Yes, it is generally considered a valid approach, and if you are new to a given material, you should be running such convergence tests both with regards to the number of layers in the slab and the number of layers allowed to move. Of course, you have to keep some layers fixed otherwise it will not be representative of a bulk surface. At the same time, it can be too rigid if you only let the top layer move. For people that work in this field, they often have a good handle on how many layers to use based on prior work, so you will likely not see a convergence test in every paper. However, it is best practice. As a side-note, for high-throughput calculations (such as the Sci. Data paper you mentioned), there is a more significant balance that needs to be had with regards to the accuracy-cost tradeoff since they are purposefully trying to study as many materials as possible.

Alternatively, I have seen others suggest that a better approach is using a symmetrical slab model. That is, putting the same adsorbate on the "bottom" side of the slab in exactly the same geometry as the top. Again, I would like to hear people's thoughts on this choice of method, and whether this approach has more 'validity' than the semi-infinite approach.

Generally, the reason for doing this is to avoid the presence of a fictitious dipole moment in your slab.
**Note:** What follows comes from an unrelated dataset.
DFT results

With DFT-LDA, we obtain for VNbO5 (Pm) (remark: doubtful) an electron effective mass of 0.97 m_0.
With revPBE+D3, we obtain for Al4GeO8 (C2/m) an electron effective mass of 0.44 m_0.
Calculations on K₅Cl₃Br₂ (R3̄m) (+1.2% shear strain between [0001] and [11-20]) with GGA-PBEsol yield an electron effective mass of 0.41 m_0.
With revPBE, we obtain for AgAu₃O₂ (R3̄m) (-0.75% biaxial strain in the (0001) plane) an electron effective mass of 0.92 m_0.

It is a separate issue from the number of layers question you asked. My view is that this is a bit of an archaic route. In VASP and other codes, you can use a dipole correction to offset any dipole present in an asymmetrical slab model. Refer to the IDIPOL flag for more details.

In general, the answers to many of your questions are discussed in the "Modeling materials using density functional theory" ebook by Kitchin, found here.

• Thank you! This has cleared up a lot of issues for me. I will have a read of through this resource. – Charlie A Jul 2 '20 at 8:35

If you need an adsorption energy, then Andrew Rosen's answer gives good points. Symmetric adsorbate deposition will require about twice thicker slab, than single sided adsorption. So it is not really good idea today. Additionaly it is worth noting that you need to converge not only with slab width, but also with slab size along surface dimensions.

You also mentioned about surface energy. It is completely different thing. You do not need to reach convergence of surface energy if you are interested in adsorption energy only. Error cancellation can work on you here.